Beyond the thousands of new residents, a few well-known chefs and restaurateurs have already announced forthcoming projects, from the latest outpost of Xi’an Famous Foods, opening at 26-19 Jackson Avenue any day now, to Dan Kluger, the Loring Place chef-restaurateur who just revealed plans for a 5,000-square-foot restaurant in Tishman Speyer’s Court Square retail-and-office tower. The target opening for that is spring 2020.

But before other high-end chefs send their biz dev teams out to scout body shops ripe for reclamation, they should probably look at how Amazon’s original Seattle headquarters affected the city’s South Lake Union neighborhood, where the online retail giant’s generously paid, lanyard-wearing masses toil.

One of Seattle’s most prolific and successful chef-restaurateurs, Ethan Stowell, sees his one South Lake Union restaurant, a branch of his Ballard Pizza Company, as an outlier in his empire. He doesn’t blame Amazon or its employees, but he suggests that unlike his other 13 restaurants — which serve residential urban neighborhoods and have earned him James Beard Award nominations as well as a devoted following — the area around Amazon HQ is a daytime-first endeavor.

When it opened in 2016, Stowell says, “We were expecting a happy-hour crowd, but that and the early dinner rush didn’t happen — or not as much as we expected.” Instead, it’s become something of a glorified slice joint, and Stowell says he considers Ballard Pizza Company more of a learning experience than anything else. “It’s not one of our neighborhood places. It’s impersonal, transactional. It’s not the business we’re good at.”

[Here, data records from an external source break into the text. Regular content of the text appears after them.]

Relaxed structures: Mg2SnS3

One point defect at a time was put into Mg2SnS3: S vacancy (site 1 of 2); S vacancy (site 2 of 2); Sn vacancy. The perfect cell has 30 atoms. Its lattice was held, and the atoms relaxed.

Mg2SnS3 (Immm), relaxed in r2SCAN:
{"group": "Immm", "cell": {"a": 3.794, "b": 5.535, "c": 11.574}, "sites": [["Mg", "4i", 0, 0, 0.1666], ["S", "2b", 0, 0.5, 0.5], ["S", "4j", 0, 0.5, 0.1838], ["Sn", "2c", 0, 0, 0.5]]}

A neutral S vacancy (site 1 of 2) in Mg2SnS3 (Immm), 30-atom cell, relaxed in r2SCAN:
29
Lattice="5.6914 2.7676 -5.7868 5.6914 2.7676 5.7868 7.5885 -5.5353 0" pbc="T T T"
Mg 13.298 -2.714 -3.808
S 9.453 -0.091 -3.644
S 7.734 2.965 -2.271
S 11.383 -2.768 -2.025
Mg 11.34 -0.134 -1.913
Mg 7.588 0 -1.924
Mg 3.837 0.134 -1.913
Mg 14.978 -0.043 -1.813
Sn 5.786 -2.811 -0.111
Sn 9.391 2.811 -0.111
Sn 13.28 2.768 -0.088
S 1.998 -0.004 0
S 5.71 -0.005 -0.046
S 9.467 0.005 -0.046
S 13.179 0.004 0
S 17.074 0 -0.036
Sn 9.782 -2.765 0.275
Sn 12.983 -2.77 0.275
Mg 3.852 -0.274 1.851
Mg 7.588 0 1.892
Mg 11.325 0.274 1.851
Mg 15.159 -0.054 1.979
S 11.415 2.858 2.143
S 7.49 -2.789 2.153
S 7.687 2.789 2.153
S 13.134 -0.198 3.516
S 9.503 -0.223 3.572
S 5.674 0.223 3.572
Mg 5.89 2.811 3.974

A neutral S vacancy (site 1 of 2) in Mg2SnS3 (Immm), 30-atom cell, relaxed in PBEsol:
29
Lattice="5.6643 2.745 -5.744 5.6643 2.745 5.744 7.5524 -5.4899 0" pbc="T T T"
Mg 13.223 -2.707 -3.797
S 9.426 -0.08 -3.648
S 7.65 2.879 -2.205
S 11.307 2.902 -2.172
S 11.329 -2.745 -2.027
Mg 11.305 -0.084 -1.9
Mg 7.552 0 -1.916
Mg 3.8 0.084 -1.9
Mg 14.969 -0.045 -1.82
Sn 5.736 -2.763 -0.084
S 16.993 0 -0.057
Sn 13.217 2.745 -0.073
Sn 9.369 2.763 -0.084
S 1.954 0.004 -0.002
S 5.679 0.002 -0.042
S 9.426 -0.002 -0.042
S 13.151 -0.004 -0.002
Sn 9.71 -2.742 0.273
Sn 12.947 -2.748 0.273
Mg 3.803 -0.224 1.845
Mg 11.301 0.224 1.845
Mg 7.552 0 1.874
Mg 15.098 -0.038 1.947
S 7.496 -2.749 2.112
S 7.608 2.749 2.112
S 11.343 2.825 2.096
S 13.119 -0.135 3.539
S 9.463 -0.157 3.572
Mg 5.801 2.79 3.924

A neutral S vacancy (site 2 of 2) in Mg2SnS3 (Immm), 30-atom cell, relaxed in r2SCAN:
{"group": "C2/m", "cell": {"a": 12.657, "b": 11.574, "c": 9.393, "beta": 117.96}, "sites": [["Mg", "4g", 0, 0.339, 0], ["Mg", "8j", 0.1067, 0.1719, 0.3969], ["Mg", "8j", 0.2028, 0.3336, 0.8081], ["S", "4h", 0, 0.3067, 0.5], ["S", "4i", 0.11, 0.5, 0.9127], ["S", "4i", 0.1999, 0, 0.3046], ["S", "8j", 0.0981, 0.1847, 0.9002], ["S", "8j", 0.2019, 0.322, 0.2999], ["Sn", "2a", 0, 0, 0], ["Sn", "4i", 0.0904, 0.5, 0.3902], ["Sn", "4i", 0.1647, 0, 0.7522]]}

A neutral S vacancy (site 2 of 2) in Mg2SnS3 (Immm), 30-atom cell, relaxed in PBEsol:
{"group": "C2/m", "cell": {"a": 12.589, "b": 11.488, "c": 9.337, "beta": 118.13}, "sites": [["Mg", "4g", 0, 0.3392, 0], ["Mg", "8j", 0.1061, 0.1698, 0.398], ["Mg", "8j", 0.2025, 0.3344, 0.8067], ["S", "4h", 0, 0.3088, 0.5], ["S", "4i", 0.1133, 0.5, 0.9179], ["S", "4i", 0.2022, 0, 0.3052], ["S", "8j", 0.0979, 0.1836, 0.8993], ["S", "8j", 0.2012, 0.3219, 0.2993], ["Sn", "2a", 0, 0, 0], ["Sn", "4i", 0.0895, 0.5, 0.3895], ["Sn", "4i", 0.1668, 0, 0.7549]]}

A neutral Sn vacancy in Mg2SnS3 (Immm), 30-atom cell, relaxed in r2SCAN:
{"group": "C2/m", "cell": {"a": 12.657, "b": 11.574, "c": 9.393, "beta": 117.96}, "sites": [["Mg", "4h", 0, 0.1746, 0.5], ["Mg", "8j", 0.0952, 0.3332, 0.8859], ["Mg", "8j", 0.2039, 0.168, 0.3042], ["S", "2b", 0, 0.5, 0], ["S", "4g", 0, 0.1835, 0], ["S", "4i", 0.1141, 0, 0.4198], ["S", "4i", 0.208, 0.5, 0.8139], ["S", "8j", 0.1026, 0.3214, 0.396], ["S", "8j", 0.1963, 0.1798, 0.794], ["Sn", "4i", 0.1025, 0, 0.903], ["Sn", "4i", 0.1897, 0.5, 0.3065]]}

A neutral Sn vacancy in Mg2SnS3 (Immm), 30-atom cell, relaxed in PBEsol:
{"group": "C2/m", "cell": {"a": 12.589, "b": 11.488, "c": 9.337, "beta": 118.13}, "sites": [["Mg", "4h", 0, 0.173, 0.5], ["Mg", "8j", 0.0968, 0.3341, 0.888], ["Mg", "8j", 0.2037, 0.1673, 0.3048], ["S", "2b", 0, 0.5, 0], ["S", "4g", 0, 0.1817, 0], ["S", "4i", 0.1103, 0, 0.4159], ["S", "4i", 0.2075, 0.5, 0.8113], ["S", "8j", 0.1019, 0.3207, 0.3961], ["S", "8j", 0.1985, 0.1781, 0.7971], ["Sn", "4i", 0.1011, 0, 0.9021], ["Sn", "4i", 0.1907, 0.5, 0.3056]]}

What advice would he give New York restaurateurs setting their sights on LIC right now? Focus on breakfast and lunch and don’t expect much of a dinner crowd, he suggests. “You’re basically food service on a corporate campus.” Or, Stowell says, focus on the cooler nearby residential neighborhoods — Greenpoint or Williamsburg, where Amazon’s employees will head after work.

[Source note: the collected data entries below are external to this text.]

Hf 5.29 5.645 18.965
O 7.164 6.552 18.966
O 10.485 9.465 18.959
Hf 5.531 10.459 19.032
Ta 1.711 0.127 19.093
Hf 1.782 5.346 19.15
Hf 8.797 0.14 19.194
O 3.547 9.69 19.173
O 0.04 4.443 19.348
Hf 3.554 2.748 20.308
O 8.53 3.829 20.274
Hf 6.91 2.723 20.368
Hf 0.035 2.778 20.425
O 5.306 3.9 20.398
Hf 7.164 7.974 20.39
Hf 10.486 7.958 20.426
Hf 3.52 8.149 20.51
O 5.417 9.06 20.547
O 1.936 3.889 20.586
O 1.706 9.189 20.576
O 5.155 1.32 20.713
O 8.802 9.167 20.7
O 1.824 1.342 20.833
O 8.825 1.37 20.85
O 1.678 6.598 20.84
O 5.19 6.591 20.75
O 8.867 6.58 20.822
O 0.019 2.474 22.487
O 3.516 2.475 22.484
O 7.018 2.476 22.485
O 0.022 7.726 22.481
O 3.52 7.725 22.482
O 7.022 7.727 22.481
O 0.016 5.198 22.681
O 3.52 5.199 22.68
O 7.017 5.198 22.679
O 0.019 10.447 22.681
O 3.518 10.448 22.677
O 7.021 10.45 22.679
Hf 1.768 1.062 22.969
Hf 5.27 1.063 22.966
Hf 8.77 1.063 22.97
Hf 1.768 6.312 22.965
Hf 5.269 6.314 22.966
Hf 8.766 6.312 22.967
Hf 0.017 3.726 24.071
Hf 3.518 3.726 24.069
Hf 7.016 3.726 24.069
Hf 0.019 8.974 24.068
Hf 3.518 8.976 24.067
Hf 7.02 8.977 24.067
O 1.769 2.43 24.442
O 5.268 2.43 24.439
O 8.77 2.431 24.442
O 1.768 7.68 24.436
O 5.271 7.682 24.437
O 8.769 7.681 24.438
O 1.768 4.872 24.492
O 5.268 4.872 24.494
O 8.765 4.872 24.495
O 1.769 10.121 24.494
O 5.268 10.122 24.491
O 8.768 10.123 24.496

A slab (Eu4Hf24O112Si24Ta4), relaxed in r2SCAN:
168
Lattice="10.5 0 0 0 10.5 0 0 0 30" pbc="T T F"
O 3.448 8.718 5.34
O 0.634 7.739 5.495
O 6.03 9.548 5.47
O 8.596 8.468 5.828
O 4.009 0.845 5.936
O 7.993 0.663 6.101
Si 2.166 7.961 6.066
Si 4.506 9.771 6.051
O 9.42 3.087 6.22
Si 7.485 9.611 6.243
O 9.349 5.873 6.311
O 2.666 6.396 6.292
O 3.148 3.468 6.404
Si 9.773 7.464 6.384
O 10.472 0.589 6.486
Si 9.185 1.55 6.779
Si 3.411 1.947 6.999
Si 9.834 4.478 7.025
Si 2.521 4.906 7
O 0.948 4.583 7.174
O 1.863 9.152 7.18
Si 1.078 0.036 7.542
O 4.611 9.432 7.649
O 2.069 1.305 7.657
O 7.209 9.273 7.805
O 10.144 7.732 7.961
O 4.399 2.02 8.296
O 8.902 1.745 8.38
O 3.348 5.159 8.357
O 9.188 4.302 8.514
Si 5.838 8.989 8.604
O 0.243 10.16 8.882
O 5.655 7.423 8.992
Si 10.31 8.612 9.312
Si 8.989 2.967 9.416
Si 4.419 2.646 9.8
Si 3.466 4.746 9.885
O 5.023 4.187 10.015
O 2.888 3.209 10.138
O 1.031 7.793 10.076
O 5.831 9.785 10.055
O 8.978 8.553 10.18
O 7.673 3.208 10.333
O 10.178 2.642 10.473
O 2.814 5.864 10.821
Eu 7.157 7.671 10.809
O 5.1 1.641 10.86
O 3.275 10.361 11.019
Si 4.891 0.07 11.12
Si 1.782 7.03 11.258
O 7.637 5.723 11.397
Si 7.651 4.162 11.656
Si 10.069 2.581 12.091
O 2.667 8.119 12.076
Si 2.386 9.707 12.217
O 0.82 10.038 12.186
O 0.799 6.412 12.411
O 9.014 3.769 12.528
O 9.353 1.177 12.633
O 6.391 3.726 12.584
O 5.389 9.953 12.558
O 1.016 2.733 12.753
Si 9.979 10.238 13.08
O 8.958 8.975 13.156
O 3.031 10.155 13.646
Si 5.942 4.236 14.029
O 5.306 5.716 14.01
Si 1.136 6.581 13.998
Si 4.568 9.683 13.979
O 2.704 6.11 14.224
O 4.555 8.109 14.307
O 4.744 3.253 14.534
Eu 1.715 3.474 14.549
O 0.624 7.951 14.62
O 10.265 10.361 14.716
O 0.388 5.363 14.794
Si 4.191 6.611 14.789
O 8.6 6.677 14.916
O 7.285 4.208 14.99
Ta 9.241 8.431 15.147
O 5.144 0.061 15.177
O 9.961 3.149 15.186
Ta 9.054 4.811 15.428
O 7.743 9.618 15.617
O 2.742 1.855 15.659
Eu 8.823 1.303 15.755
Ta 4.591 2.199 16.167
O 6.486 1.776 16.286
O 4.177 6.361 16.366
Eu 1.91 0.118 16.897
O 9.713 8.209 17.016
O 2.596 8.549 17.01
Ta 6.341 10.255 16.966
O 5.685 8.52 17.085
O 10.432 1.053 17.195
O 4.218 3.639 17.29
O 9.114 4.758 17.273
O 4.411 0.633 17.428
O 8.045 0.452 17.759
Hf 4.033 7.699 17.855
O 2.39 1.428 18.838
O 5.921 5.839 18.819
O 0.668 6.011 18.888
Hf 10.111 7.851 18.907
O 0.696 9.646 18.895
Hf 9.67 0.636 19
O 6.033 10.111 18.974
Hf 4.528 4.454 19.095
Hf 9.712 4.555 19.221
O 5.362 2.538 19.304
O 10.388 2.65 19.261
O 3.409 6.314 19.305
Hf 4.303 0.702 19.511
O 3.499 9.269 19.544
O 8.767 6.481 19.671
O 8.838 9.183 19.75
O 2.865 4.04 20.234
O 8.04 4.106 20.185
O 8.155 1.109 20.371
Hf 1.629 2.412 20.444
Hf 6.964 6.041 20.443
Hf 1.858 5.899 20.497
Hf 6.844 2.563 20.621
Hf 1.857 9.735 20.578
Hf 7.112 9.714 20.56
O 0.926 7.812 20.853
O 0.414 0.74 20.982
O 0.456 4.43 21.003
O 5.652 4.429 21.033
O 6.226 7.87 20.962
O 5.723 0.775 21.129
O 3.008 0.901 21.104
O 1.705 2.593 22.668
O 6.955 2.583 22.669
O 1.707 6.082 22.663
O 6.956 6.085 22.666
O 1.707 9.585 22.667
O 6.957 9.579 22.669
O 4.429 2.583 22.862
O 9.678 2.588 22.86
O 4.431 6.083 22.859
O 9.681 6.085 22.856
O 4.431 9.582 22.859
O 9.682 9.588 22.862
Hf 0.298 4.337 23.149
Hf 0.298 7.834 23.147
Hf 0.295 0.838 23.152
Hf 5.546 0.832 23.153
Hf 5.546 4.334 23.152
Hf 5.549 7.832 23.152
Hf 2.962 6.082 24.248
Hf 8.214 6.083 24.25
Hf 2.962 9.581 24.25
Hf 2.961 2.584 24.251
Hf 8.211 2.585 24.252
Hf 8.213 9.583 24.251
O 1.669 0.84 24.621
O 6.918 0.834 24.622
O 1.67 4.34 24.625
O 6.921 4.337 24.622
O 1.671 7.834 24.619
O 6.921 7.834 24.626
O 4.109 0.831 24.675
O 9.359 0.836 24.677
O 4.111 4.333 24.676
O 9.362 4.335 24.675
O 4.111 7.832 24.676
O 9.363 7.833 24.672

A slab (Eu4Hf24O112Si24Ta4), relaxed in r2SCAN:
168
Lattice="10.5 0 0 0 10.5 0 0 0 30" pbc="T T F"
O 6.463 9.793 5.497
O 0.962 0.732 5.55
O 8.982 10.395 5.558
O 8.366 7.775 5.735
O 3.79 0.089 5.779
O 9.45 2.54 5.799
O 7.145 3.904 5.878
O 9.337 5.275 6.108
Si 7.912 9.303 6.076
Si 9.97 1.032 6.158
O 4.889 5.607 6.181
O 4.597 8.189 6.225
Si 5.062 9.721 6.335
Si 2.286 0.317 6.415
O 4.737 3.018 6.421
Si 8.681 3.822 6.446
Si 5.747 4.28 6.613
Si 9.066 6.73 6.79
Si 4.341 6.861 7.086
O 0.046 7.358 7.12
O 1.889 9.407 7.126
O 2.49 1.681 7.288
O 2.732 6.909 7.431
Si 3.699 2.698 7.611
Si 1.471 7.931 7.684
O 7.829 9.237 7.71
O 9.979 0.842 7.774
O 5.452 10.163 7.874
O 8.011 6.479 8.049
O 8.748 3.639 8.066
O 3.157 4.156 8.151
O 6.177 4.528 8.164
O 5.326 6.929 8.396
O 4.516 2.015 8.83
O 0.675 4.201 8.79
Si 6.609 5.971 8.77
Si 6.807 9.943 8.764
O 7.641 0.793 9.162
Si 9.275 0.767 9.228
Si 9.762 3.606 9.314
O 1.173 8.154 9.275
Si 2.154 4.236 9.437
O 9.76 9.911 9.949
O 9.783 2.122 9.972
O 6.587 9.041 10.071
O 2.478 2.877 10.271
O 7.067 5.98 10.303
Si 10.475 8.509 10.305
Si 4.001 2.288 10.385
O 9.414 7.28 10.354
O 9.275 4.588 10.481
O 2.348 5.46 10.473
Si 8.611 5.987 10.833
O 4.938 3.41 11.138
O 3.831 0.955 11.265
Si 6.371 9.275 11.674
O 0.514 8.662 11.804
O 4.775 9.165 11.96
Si 2.252 5.629 12.111
O 6.983 0.155 12.159
O 2.631 7.186 12.431
O 5.681 5.71 12.523
O 8.41 5.932 12.469
O 6.99 8.036 12.527
Si 3.912 10.411 12.508
Si 4.909 4.262 12.563
O 0.806 5.309 12.706
O 3.348 4.656 12.842
Si 1.658 8.393 12.897
Si 6.955 6.525 13.034
O 2.491 9.786 13.03
O 5.6 3.416 13.706
O 4.592 0.619 13.784
Eu 6.782 1.608 13.75
O 0.889 7.953 14.279
O 9.467 3.447 14.449
Eu 9.99 5.625 14.352
O 7.281 6.372 14.615
O 8.776 0.629 15.029
Ta 10.103 1.968 15.344
O 1.494 2.123 15.473
O 6.272 1.152 15.807
O 1.34 5.853 15.885
Eu 4.105 0.349 15.958
O 7.981 8.547 16.084
O 3.034 8.731 16.067
Ta 1.477 7.84 16.191
Eu 2.588 3.916 16.425
Ta 7.412 6.837 16.495
O 9.002 5.901 16.712
O 0.239 9.151 16.7
Hf 7.487 10.4 16.665
O 5.7 5.833 16.828
O 5.635 9.372 16.843
O 4.089 2.381 17.024
O 9.631 2.26 17.063
O 1.353 7.36 18.215
O 8.814 0.011 18.316
O 1.173 3.98 18.293
O 3.671 4.615 18.371
O 6.712 7.428 18.362
O 6.414 0.596 18.468
O 3.843 0.279 18.556
O 0.953 0.601 18.64
O 6.172 3.938 18.632
Hf 5.147 2.172 18.721
Ta 5.27 5.756 18.687
O 4.123 7.435 18.66
O 9.33 7.523 18.69
Hf 10.455 9.263 18.697
O 9.158 4.066 18.819
Hf 10.33 5.743 18.779
Hf 5.195 9.2 18.79
Hf 10.472 2.382 18.906
Hf 2.471 0.474 20.04
Hf 2.551 4.108 20.039
Hf 2.6 7.463 20.032
Hf 7.778 0.458 20.07
Hf 7.65 3.963 20.107
Hf 7.898 7.537 20.096
O 1.434 9.154 20.129
O 1.343 5.762 20.19
O 6.617 5.795 20.183
O 6.644 9.216 20.211
O 6.684 2.193 20.324
O 3.941 2.338 20.334
O 1.472 2.373 20.307
O 9.204 2.075 20.455
O 3.934 5.723 20.548
O 9.166 5.828 20.529
O 3.89 9.209 20.531
O 9.192 9.292 20.532
O 8.025 7.495 22.149
O 2.769 0.495 22.166
O 8.022 0.501 22.152
O 2.77 3.985 22.173
O 8.023 3.997 22.152
O 2.772 7.483 22.165
O 5.293 0.497 22.349
O 5.296 7.493 22.346
O 0.047 0.497 22.361
O 0.048 3.995 22.364
O 5.295 3.995 22.355
O 0.051 7.498 22.356
Hf 9.432 2.247 22.643
Hf 9.433 5.747 22.64
Hf 4.179 9.243 22.643
Hf 9.434 9.247 22.641
Hf 4.175 2.245 22.651
Hf 4.178 5.743 22.65
Hf 6.763 0.498 23.734
Hf 6.767 3.998 23.737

Still, it’s likely that LIC will see a burst of restaurant openings from next year into the foreseeable future, and Dutch Kills’ Boccato views the coming competition as healthy, mostly.

“A rising tide floats all boats. Generally the pioneers get their names on the plaques and the monuments,” he says, before adding a pragmatic afterthought: “For what that’s worth I could probably ride the subway.”